Twenty assembly plant production workers were transferred Monday from the next-door car assembly plant to the Lordstown Complex's new body shop to train on the new car body-making machinery, with the total to reach 195 in coming months.
Testing of gaps in fenders, hoods and other steel body sections is ahead of the schedule that will take that quality measure up to 90 percent of ideal tolerance.
Workers check and double-check test models to validate a mind-numbing array of changes at the Lordstown Complex, automaking factories that have seen their share of critical vehicle launches in 44 years.
It all adds up to what's being called General Motors Corp.'s largest-ever installation of robots - more than 800 weld-sparking, fender-toting, quality-testing mechanical arms and eyes - in the Lordstown West Plant's new body shop.
The goal is to launch on Aug. 9 the first of thousands of flawless Chevrolet Cruze upscale small cars, continuing GM's efforts to polish its image as a maker of quality vehicles.
The Cruze is being called GM's most important vehicle launch this year because it's being designed for the mass market instead of the narrowly focused Chevrolet Volt plug-in electric small car.
GM showed it's taking the Cruze launch seriously by sending a two-man film crew to the complex Tuesday to film the validation process. The footage will be shown not only within GM but online at YouTube.com and other social media sites as GM tries to broaden its marketing reach.
''We want to let people know how serious we are about building the safest, highest-quality and most reliable vehicle possible, which the Cruze will be,'' Lordstown spokesman Tom Mock said.
The star of the show - besides the Cruze itself - is Lordstown's new body shop in the complex's West metal fabricating plant.
Built with GM's $350 million investment, the shop is a forest of robot welders, movers and quality checkers that looks like a scene from a Hollywood science-fiction movie.
The robots for now are geared to building the Cruze sedan, a car GM says will deliver as many as 40 miles a gallon while carrying five passengers in style and comfort normally expected from a larger vehicle.
Rick Dowd, a 33-year Lordstown veteran from Lisbon who is the United Auto Workers launch coordinator, said new processes like using adhesive instead of ''pinch welds'' to join some metal parts and 1,000 inches of sealant will make the car both more durable and quieter than previous small cars made at the plant.

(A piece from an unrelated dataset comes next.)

Relaxed structures: Fe2PdNi6

Films of Fe2PdNi6 with (001) faces were cut to different thicknesses. Each has the bulk's composition, and bare surfaces. Indices refer to the conventional cell of the ordered crystal (C2/m). The in-plane lattice was held at the bulk's, and all atoms relaxed.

''Gluing two panels together is more structurally sound ... because pinch welding can lead to corrosion. There's also a weight savings,'' he said.
The Cruze's cabin noise level will be about 26 decibels, putting it at the level of the luxury Cadillac CTS, Dowd added.
Lordstown's goal ''is to be the best in the segment versus Toyota and Honda,'' Dowd said, referring to the Japanese automakers that for years have set the quality standard in the small-car segment.
In a room devoted to quality control, the metal body of a test Cruze undergoes some of the 900-plus checks done for a routine quality audit.
The car, built Jan. 22 as one of about 46 validation models the plant has made so far, is scanned and measured with a new process to make sure gaps between the sheet metal meet the 2 millimeter width target.
The models are at 75 percent of the tolerance level, well on their way toward the goal of 85 percent to 90 percent, Dowd said.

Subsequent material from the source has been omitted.